The reason why we address Carbon (C) and Nitrogen (N) together in the same subsection lies in the fact that their content in organic materials is expressed with their ratio (C:N) and not with the absolute numbers.
There is about 45 to 55 % of carbon and about 1 to 4 % of nitrogen in an average dead organic material. However, the exact C:N ratio varies quite noticeably between different materials put into the composting mix. Moreover, unlike the amount of water, the C:N ratio is much more difficult to control.
However, there is a slightly simplified method to it - “browns” vs. “greens”. A good ratio is 3:1 or 4:1 (“brown” : “greens”).
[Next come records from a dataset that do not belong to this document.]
Computed values

Formula  Space group  Case  Functional  Remark  Result
Sr2Cu3O5  Cmmm  -  BEEF-vdW  -  mean atomic volume 14 Å3/atom
Al5N2As3  R3m  -  rev-vdW-DF2  -  mean density of states in a window of roughly ±0.2 eV centred on EF 0.091 states/eV per atom
LiNiP  P4/nmm  -  WC  -  calculated band gap 0.0 eV
MgRh5  R32  -  HISS  without LO-TO splitting  maximum zone-center phonon frequency (no LO-TO splitting) 331 cm-1
Cs3KAu2AsP  Pm  -1% biaxial strain in the (001) plane  DD-r2SCANH  -  calculated direct band gap 1.849 eV
SrNiF6  R-3  on the lattice of CaNiF6  r²SCAN  -  total (electronic + ionic) dielectric constant 7
Ca2RuZn3  R-3m  -  SG4  -  formation energy from the elements -0.2 eV atom⁻¹
Mn2Ga2Ge  P-3m1  -  GGA-PBEsol  -  lowest zone-center optical phonon frequency (negative if imaginary) 73.37 cm-1
Hf2SSe2Te  P3m1  on the lattice of Ge2SSe2Te  SCAN+rVV10  -  mean density of states in a window of roughly ±0.2 eV centred on EF 0.240 states/eV per atom
Li3VSe4  P-43m  -  HSE06  -  formation energy from the elements -1.1 eV atom⁻¹
YPdZn  Cmcm  -  BEEF-vdW  -  mean density of states in a window of roughly ±0.2 eV centred on EF 0.598 states/eV per atom
Al2B4N5As  R3  -  LDA  -  formation energy from the elements -1.0 eV atom⁻¹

Below you can find a list of common “greens” and “brown” materials.
Common “greens” materials:
- Fruit and vegetable scraps
- Coffee grounds/tea bags
- Grass clippings
- Trimmings from perennial and annual plants
- Vegetable and fruit scraps
- Annual weeds (the ones that haven’t set seed)
- Animal manures (herbivores only)
Common “brown” materials:
- Pine needles
- Fall leaves
- Straw or hay
- Twigs, chipped tree bark/branches
- Drayer lint
- Corrugated cardboard (no waxy/slick paper coating)
- Cotton fabric
- Corn stalks
- Paper (newspaper, writing/printing paper, napkins, paper plates, coffee filters)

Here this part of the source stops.